The noisy Brits split the diff between styles — while splitting your head open.

Subtlety is for saps. Rehearsals are restrictive. Volume is an instrument. Chaos is the ultimate plan. And more is always better. U.K. extremists Sly & The Family Drone put those questionable mottos into incredible practice once again on their latest full-length Walk It Dry. For the noobs: They’re mostly an instrumental foursome (right now) consisting of a thundering drummer, a leather-lunged sax colossus, and two knob-twisting electronic sound manipulators.

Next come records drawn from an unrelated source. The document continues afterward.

Calculated properties

1. titanium (Ti) [Fm-3m], +1.6% uniaxial strain along [110], other dimensions held: DFT-PBEsol calculated bandgap energy 0.00 eV; vs experimental value: unstrained Ti (hexagonal): band gap = 0 eV (a metal, no gap)
2. KScHf₂O₆ [Amm2], at 5 GPa: DFT-PBE calculated bandgap energy 3.45 eV
3. ordered Si₀.₁Ge₀.₉ [Imm2]: HSEsol calculated bandgap energy 0.55 eV
4. AlPb₂NbO₆ [I4mm], Amm2 order with 100% unlike pairs: DFT-HSE06 calculated bandgap energy 3.65 eV
5. titanium(IV) oxide (TiO₂) [P4₂/nmc], on the lattice of HfO2: DFT-HSE06 calculated bandgap energy 3.18 eV; vs experimental value: unstrained TiO2 (phase not stated): band gap = 3.0 eV (298 K)
6. TaWS₂Te₂ [P-6m2]: DFT-PBE calculated bandgap energy 0.00 eV
7. CrZnTe₂ [R-3m]: DFT-HSE06 (remark: not the ground state) calculated bandgap energy 0.00 eV
8. ordered Mg₀.₅Zn₀.₅O [Cm], +1.5% biaxial strain in the (001) plane: DFT (LDA) calculated bandgap energy 2.00 eV; vs experimental value: Mg0.5Zn0.5O (alloy): band gap = 4.5 eV (film)
9. ScGaIn₂O₆ [R3]: DFT-PBE calculated bandgap energy 2.42 eV
10. Sr2CrReO6 [Fm-3m], +1% biaxial strain in the (001) plane: DFT-PBE (remark: doubtful) calculated bandgap energy 0.00 eV; vs experimental value: Sr2CrReO6 (Fm-3m): band gap = 0.21 eV (film, optical absorption and electrical transport)
11. K₂CdF₂Cl₂ [I4/mmm]: PBE0@PBE calculated bandgap energy 5.65 eV
12. zincblende zinc telluride, +0.5% biaxial strain in the (001) plane: HSE06@PBE calculated bandgap energy 1.85 eV; vs experimental value: unstrained ZnTe (cubic, F-43m): band gap = 2.26 eV (300 K)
Simulation summary

A Cl atom (bonded to Si; Cl-Si 2.28 Å; one of 2 alike) of intact adsorbed Si2Cl6 on β-Si3N4(0001) (6.0 NH2/nm², 6.0 NH/nm²) (coverage 0.67 per nm²) was studied in HSE06 ΔSCF on r²SCAN+rVV10 geometries (remark: its lab check passed, but had no case like this), where its core-level Cl 2p3/2 binding energy (from the vacuum level of the adsorbate-free surface, calibrated to one measured line) equals 202.28 eV. A Cl atom (in Cl3Ta; bonded to Ta) of reacted TaCl5 (split into Cl3Ta (on Ni and Si) and 2 × Cl (on Si)) on bare, unpassivated NiSi(010) (space group No. 62, Pnma setting, b shortest) (coverage 0.89 per nm²) was studied in r²SCAN ΔSCF on r²SCAN+rVV10 geometries (remark: its lab check passed, but had no case like this; the thin slab distorts; the surface is metastable, as it has a lower form; other products may be lower), where its core-level Cl 2p3/2 binding energy (from the Fermi level, calibrated to one measured line) equals 198.76 eV. Within r²SCAN ΔSCF on r²SCAN+rVV10 geometries, a Cl atom (in CH3Cl2Si; bonded to Si) of reacted SiMeCl3 (split into CH3Cl2Si (on Cu) and Cl (on Cu)) on bare Cu(111) surface (coverage 1.14 per nm²) (remark: its lab check passed, but had no case like this; other products may be lower) is found to have a core-level Cl 2p3/2 binding energy (from the Fermi level, calibrated to one measured line) of 198.89 eV. A Cl atom (bonded to In; accepting an H bond from O; one of 3 alike) of intact adsorbed InCl3 on hydroxylated α-Al2O3(0001), with 15.3 bridging OH per nm² (coverage 0.73 per nm²) was studied in HSE06 ΔSCF on r²SCAN+rVV10 geometries (remark: its lab check passed, but had no case like this), where its core-level Cl 2p3/2 binding energy (from the vacuum level of the adsorbate-free surface, calibrated to one measured line) equals 202.42 eV. A Cl atom (bonded to Al; one of 3 alike) of intact adsorbed AlCl3 on (2×1)-reconstructed Si(100) surface with one Si–OH and one Si–H per dimer, all Si–OH on the same side of the row (coverage 0.85 per nm²) was studied in HSE06 ΔSCF on r²SCAN+rVV10 geometries (remark: its lab check passed, but had no case like this), where its core-level Cl 2p3/2 binding energy (from the vacuum level of the adsorbate-free surface, calibrated to one measured line) equals 203.48 eV. A Cl atom (bonded to 2 Zr of the surface) of reacted SiMe3Cl (split into C3H9Si (on O) and Cl (on Zr)) on pristine (-111) facet of m-ZrO2 (coverage 0.75 per nm²) was studied in r²SCAN ΔSCF on r²SCAN+rVV10 geometries (remark: its lab check passed, but had no case like this; other products may be lower), where its core-level Cl 2p3/2 binding energy (from the vacuum level of the adsorbate-free surface, calibrated to one measured line) equals 203.14 eV. A Cl atom (bonded to 3 Ru of the surface; one of 2 alike) of the adsorbed product of the step SiH2Cl* → SiH2* + Cl* (earlier: SiH2Cl2 dissociates at its bond to Cl) on bare Ru(0001) surface (coverage 0.99 per nm²) was studied in r²SCAN ΔSCF on r²SCAN+rVV10 geometries (remark: its lab check passed, but had no case like this; two H had left the Si atom beforehand, which the equation doesn't show; the product may have lower forms), where its core-level Cl 2p3/2 binding energy (from the Fermi level, calibrated to one measured line) equals 198.73 eV. Within PBEsol ΔSCF on r²SCAN+rVV10 geometries, a Cl atom (in ClMoO2; bonded to Mo) of the adsorbed product of the step MoO2Cl2 → MoO2Cl* + Cl* on clean Ge(100)-p(2×2) with buckled dimers (coverage 0.78 per nm²) (remark: its lab check passed, but had no case like this; the product may have lower forms; less sure, as electrons probably drifted into a level that the hole pulls down) is found to have a core-level Cl 2p3/2 binding energy (from the vacuum level of the adsorbate-free surface, calibrated to one measured line) of 203.46 eV.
First-principles data

We ran SCAN on RbGeCl3 (P21/m) (remark: doubtful: it includes the strain energy of another functional's geometry) and found that its formation enthalpy is -1.51 eV atom⁻¹.
We ran r²SCAN on the (100) surface plane of HInO2 (Pmn2_1, no. 31) (slab thickness = 10.0 Å) and found that its surface energy per unit area is 1.36 J m-2.
When the (11-20) surface plane of CGa2S (R3m, no. 160) (slab thickness = 5.3 Å) is calculated with HSE06@PBE, the ionization energy is 5.44 eV.
We ran BLYP+D3(BJ) on the (110) surface of zinc-blende CdSe (F-43m) (4.3 Å film) and found that its surface energy per unit area is 0.55 J m-2.
We ran GLLB-SC on N2SiZn (P3m1, no. 156) and found that its harmonic average of the effective mass of holes over crystal directions is 0.730 mₑ.
When the (010) surface plane of orthorhombic InS (Pnnm, no. 58) (slab thickness = 21.4 Å) is calculated with GGA-PBEsol, the average nearest-neighbor distance ⟨dNN⟩ is 2.543 Å, the film thickness (nucleus to nucleus) is 18.63 Å and the shortest interatomic distance is 2.520 Å.
When a substitutional Sb impurity at the Te site in zinc-blende TeZn (1 out of 16) is calculated with PET-OMat-S+D3(BJ) (machine-learned potential), the substitutional energy is 1.29 eV.
We ran PBE+D3(BJ) on Hf2S5Se5Sn3 (P3m1, no. 156) and found that its mass per unit volume is 5.931 g/cm^3, its average nearest-neighbor distance ⟨dNN⟩ is 2.622 Å, its lattice constant a is 3.716 Å, its unit-cell parameter c is 29.70 Å and its average distance d_avg from Hf to the 6 nearest atoms is 2.592 Å.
At the MACE-MPA-0+D3(BJ) (machine-learned potential) level, trigonal selenium (uniaxial strain ∥ [112̄0]: +4.5%) shows a min. optical phonon freq. at Γ (imag. as negative) of 80.24 cm-1.

At the PET-MAD-S 1.6 (machine-learned potential) level, MgHf4N5 (space group Immm) shows a G_VRH of 157.2 GPa, a Hill-averaged Young's modulus of 383.9 GPa, a ν_VRH of 0.221, a longitudinal acoustic velocity (polycrystalline average) of 6.101 km/s, a polycrystalline transverse sound velocity of 3.650 km/s and a θD from elastic constants of 534.7 K.

According to M11, C₁₀H₁₀Cl₂CdN₆O₂ (space group P1̄) has a computed bandgap energy of 8.92 eV.

At the r²SCAN level, TiNiCu₂ (space group P4/nmm) shows a cell parameter a of 3.073 Å, a c-axis lattice parameter of 10.52 Å, a D_calc of 7.816 g cm⁻³, an average distance from each atom to its closest neighbor of 2.486 Å and a minimum distance from Ni to any other atom of 2.482 Å.

At the PBEsol+SOC level, GdScSi (space group I4/mmm) (biaxially strained by +3% in the (001) plane) shows a net magnetization of 2.60 μ_B/atom.

At the GGA-PBEsol level, CrPd2 (space group P21/m) (+2.4% biaxial strain in the (001) plane) shows a maximum distance from Pd to its first-shell neighbors of 2.789 Å and an ε⊥ (normal to the (001) plane) of -2.817 %.

According to PET-OMat-S (machine-learned potential), La₄GeP₂Se (space group Cmmm) has an atomic volume of 28.8 Å³ per atom.

Experimentally, CrPt (P4/mmm) has an ordered moment of 2.24 μB (for Cr, neutron diffraction). According to PBEsol+SOC, CrPt (space group Pmma) has a mean density of states in a window of roughly ±0.4 eV centred on EF of 1.110 states/eV per atom, a maximum local spin moment of 2.264 μB and a maximum absolute m_orb over all atomic sites of 0.065 μB.

Experiment gives unstrained SnS (orthorhombic distorted rocksalt) a band gap of 1.1 eV. According to r²SCAN, SnS (tin monosulfide) (space group P2₁/m) (+3% (010) biaxial strain, out-of-plane dimension fixed) has a computed bandgap energy of 0.80 eV.

At the AM05 level, Hf₅C₄O (space group R3̄m) (uniaxial strain ∥ [112̄0]: -3%) shows a mean density of states in a window of roughly ±0.2 eV centred on EF of 0.278 states/eV per atom.

According to HSE, Ba₂MgS₂Br₂ (space group I4/mmm) (biaxially strained by +1.2% in the (001) plane) has a computed minimum direct band gap of 3.886 eV, a strain-induced change in total energy of 2.084 meV/atom and a mean in-plane stress (negative in compression) of 0.982 GPa.

At the r²SCAN level, Zr2Cu3AgSi4 (space group C222) shows a ΔHf of -0.39 eV per atom.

Compound, Space group, System, Theory, Nearest-neighbor O–O distance [Å], O–O stretching force constant for the nearest O neighbor [eV/Å²], Pair distance r(O–O) for the 2nd closest O atom [Å], O–O stretching force constant for the 2nd nearest O neighbor [eV/Å²]
monoclinic HfO2, No. 14, O site with CN = 3, DFT (r2SCAN), 2.52, 4.9, 2.56, 4.6
monoclinic ZrO2, No. 14, O site with CN = 3, hybrid DFT (HSE06), 2.53, 4.7, 2.59, 4.5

Calculated properties

Crystal  Symmetry  Case  observed  Theory  Remark  Result
orthorhombic Be2ZnSSe2  Cmc21, no. 36  -  -  mBEEF  -  formation energy -0.90 eV per atom
cubic MgIrCuGa  F-43m, no. 216  -  -  SG4  without LO-TO splitting  highest zone-center phonon frequency 322 cm⁻¹
beta-SrCN2  -  -  -  r²SCAN  -  highest zone-centre vibration of the computed cell 2071 cm⁻¹
B8 BaO  -  -1.2% [1-100] uniaxial strain  unstrained BaO (Fm-3m): highest zone-centre phonon 146 cm⁻¹ (infrared TO mode)  PBEsol+D3(BJ)+SOC  without LO-TO splitting  highest zone-center phonon frequency 444 cm⁻¹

Crystal; Space group; System; experimental value; Method; Result
HgZnS2; P63mc; -; -; PET-MAD-S 1.6 (machine-learned potential); "shear modulus (Hill average) 20.28 GPa; Young's modulus (Hill average) 54.92 GPa; elastic constant C11 85.78 GPa; elastic constant C12 48.85 GPa; elastic constant C13 46.13 GPa; elastic constant C33 115.6 GPa"
BaMgTi2O6; Pmm2; -; -; MACE-MPA-0+D3(BJ) (machine-learned potential); bulk modulus 60 GPa
TiTaAlC; P-3m1; P-3m1 order with 0% unlike pairs; -; PBE; volume 14.2 Å³/atom
potassium niobate; Amm2; +1% uniaxial strain along [100]; unstrained KNbO3 (Amm2): electronic permittivity = 4.5 (single crystal, at 1060 nm, square of refractive index at 1.06 um); PBE; "lowest optical phonon at the zone centre (negative if imaginary) -151.6 cm⁻¹; mean electronic relative permittivity 5.252"
MgZnO2; Pmn21; +3% uniaxial strain along [001], other dimensions held; -; rigid-ion Morse (force field); "energy relative to the unstrained cell 4.981 meV/atom; uniaxial stress, positive in tension 4.556 GPa"
GaAl2PAs2; P3m1; -0.5% uniaxial strain along [0001]; -; PBEsol; volume 21.9 Å³/atom
AgGaSeTe; Cc; -1.2% biaxial strain in the (001) plane; -; PBEsol; "longest distance from Se to its first shell of neighbours 2.595 Å; strain normal to the (001) plane 1.675 %"
TiTaWAl9; Fmm2; -; -; PBE; volume 15.6 Å³/atom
Crystal & Symmetry & Case & expt. & Theory & Remark & Calculated lowest direct bandgap [eV] \\
\hline
rhombohedral yttrium(III) sulfide (Y$_2$S$_3$) & R$\bar{3}$ & on the lattice of Sc2S3 & unstrained Y2S3 (monoclinic, P21/m): band gap = 2.58 eV & r2SCAN+rVV10 & - & 2.571 \\
triclinic ordered In$_2$STe$_{1.5}$Se$_{0.5}$ & P1 & +2% biaxial strain in the (010) plane & - & vdW-DF-cx & - & 0.989 \\
tetragonal ordered MgS$_{0.2}$Se$_{0.8}$ & I4/mmm & +1.5% biaxial strain in the (001) plane, other dimensions held & - & CAM-B3LYP & doubtful: the k-mesh, or the interpolation on it, may be too coarse & 6.197 \\
2H delafossite cuprous aluminate & - & -2.4% biaxial strain in the (11-20) plane & - & r2SCAN+D3(BJ)-ATM & - & 2.749 \\
orthorhombic Sr$_2$SnTe$_3$Se & Ama2 & - & - & evGW0@r2SCAN & - & 2.628 \\
InAl2P2As & P3m1 & +4.5% biaxial strain in the (10-10) plane, other dimensions held & - & LDA & - & 0.232 \\
monoclinic InGa$_3$Al$_2$As$_6$ & Cm & - & - & HSE06 & - & 1.338 \\
rhombohedral GaAlO$_3$ & R3m & at 0.5 GPa & GaAlO3 (alloy, R-3c): band gap = 6.45 eV (film, XPS energy-loss onset) & MS-PBEl & - & 2.261 \\
rhombohedral ordered Sc$_{0.4}$In$_{0.2}$Al$_{0.4}$N & R$\bar{3}$m & at 4 GPa & - & TASK & - & 2.546 \\
zinc-blende BP & F-43m & +2% uniaxial strain along [110], other dimensions held & BP (F-43m): smallest direct gap = 4.25 eV (film, photo- and electroreflectance) & B1WC & - & 4.166 \\
trigonal LiInSb & P$\bar{3}$m1 & - & - & B1WC & - & 0.446 \\
tetragonal CaSrZnN$_2$ & I4mm & - & - & HSE06 & - & 1.729 \\
tetragonal LiMg$_2$GaS$_4$ & I$\bar{4}$2m & - & - & HSE06 & - & 4.369 \\
trigonal In$_2$GaN$_3$ & P$\bar{3}$m1 & at 10 GPa & - & PBEsol+D3(BJ) & - & 0.952 \\
rhombohedral ordered In$_{0.2}$Al$_{0.8}$P & R3m & at 4.5 GPa & - & HSE06 & - & 2.948 \\
NaCl-type cadmium sulphide & - & -1% biaxial strain in the (001) plane & unstrained CdS (P63mc): band gap = 2.45 eV (298 K) & mBJ & - & 3.105 \\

Simulation summary

reaction MoH2Cp2(g) + 20/3 O3(g) → Mo(s) + 10 CO2(g) + 6 H2(g) by optB88-vdW//rev-vdW-DF2 (remark: this method missed its lab check, putting depositions too far uphill) → electronic reaction energy -49.85 eV, reaction free energy with each gas at 1 bar (200 °C) -55.45 eV, reaction free energy with each gas at 1 bar (300 °C) -56.49 eV, reaction free energy with each gas at 1 bar (400 °C) -57.55 eV
reaction Ru(cod)(CO)3(g) + 10 H2(g) → Ru(s) + 3 CO(g) + 8 CH4(g), cod: 1,5-cyclooctadiene by RPBE//rev-vdW-DF2 (remark: this method missed its lab check, putting depositions too far uphill) → electronic reaction energy -7.29 eV, reaction free energy with each gas at 1 bar (200 °C) -7.07 eV, reaction free energy with each gas at 1 bar (300 °C) -7.27 eV, reaction free energy with each gas at 1 bar (400 °C) -7.43 eV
Compound	Space group	System	Method	Optical transition energy (median) [eV]
TiZr$_2$S$_5$Se	Cm	-2.25% biaxial strain in the (001) plane	MVS	3.400
wolframite-type ZnMoO$_4$	-	-	r²SCAN	5.619
cubic Ag$_3$PO$_4$	-	-	r²SCAN	8.294
Sc2CdGeO5	P3m1	-	r²SCAN+rVV10	6.370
Simulation summary

At the r2SCAN+D3(BJ) level, a neutral O-site vacancy (VO) (next to 2 Mg and 2 Sn) in MgO4Sn3 [Pmm2, No. 25] (32-atom cell) shows an avg. 1NN radial relaxation around the defect (+ outward, − inward) of 0.007 Å and a maximum change in position of a host atom of 0.140 Å.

First-principles data

crystal	symmetry	method	absorption of a small sphere in water (400 to 700 nm) [μm²/μm³]	absorption of a small sphere in water (700 to 1350 nm) [μm²/μm³]
ordered Mg$_{0.5}$Zn$_{0.5}$Ga$_3$	P4/mmm	r2SCAN	6.6	2.4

formula & space group & system & theory & cell volume per atom [Å³/atom] \\
\hline
AgAuS4 & P2/c, no. 13 & +1% biaxial strain in the (001) plane & HSE06 & 21.7 \\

monoclinic Sn₃Si₅ (C2/c, #15), -2.4% uniaxial strain along [100] / PET-OMat-S (machine-learned potential) / volume per atom: 25.3 Å3/atom
MnFe2Ni3 (Pmmm) / MACE-MPA-0 (machine-learned potential) / ΔE_f: -0.05 eV atom⁻¹
orthorhombic BiAgAsI (Pmc2₁, #26) / SCAN (remark: doubtful: it includes the strain energy of another functional's geometry) / ΔE_f: 0.20 eV atom⁻¹
In2PSb (P4/mmm), on the lattice of In2AsSb / GGA-PBEsol / density of states N(E) averaged over approximately E_F ± 0.2 eV: 0.604 states/eV per atom / avg. Fermi velocity v_F: 7.304 10⁵ m/s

Their shared goal: To create a sound that splits the diff between free jazz, noise-rock, experimental sonic art and more — while simultaneously splitting their listeners’ heads wide open, exploding the audience’s ear drums and shredding the sonic fabric of the universe. They’ve been walking that walk for years. Now it’s your turn.

THE PRESS RELEASE: “London’s kings of noise Sly & The Family Drone follow up their 2019LP Gentle Persuaders with Walk It Dry, an eight-track LP that utilises the band’s familiar sound palette of skronked electronics, bulging noise blasts, wailing sax & Kalashnikov drums that was found on 2019’s Gentle Persuaders but is a very a different beast. The tracks here are shorter and punchier as the band digs deeper than ever to find increasingly potent sonic pockets. Bolstered with a directional force rare in this strain of noise the album begins at the deep end with A Black Uniformed Strutting Animal, a raucous cacophony backed by a thick groove, before the bleeps and bloops of Dead Cat Chaos Magician kick in, sounding like a haunting in the BBC Radiophonic Workshop. Swearing On The Horns is a folk-sludge ditty scraping through a psychic wormhole that exits at the feet of Bulgarian Steel — a grimacing march punctuated with metallic screams where the sax becomes an overstressed alarm siren. Shrieking Grief, with its rapid fire drum rolls and megaton payloads of pummelling noise, concludes the A side loudly. Side B opens with stretched-out droning layers and winding loops on Sunken Disorderly, providing a gloomy refuge for some cosmic meditation. The album at this point converges into the morbidly fascinating black and white horror of My Torso Is A Shotgun, perhaps the most widescreen and immediate example of the band’s progression, before playing out with the deathly lament of Tsukiji. A suitable soundtrack to the end-times.”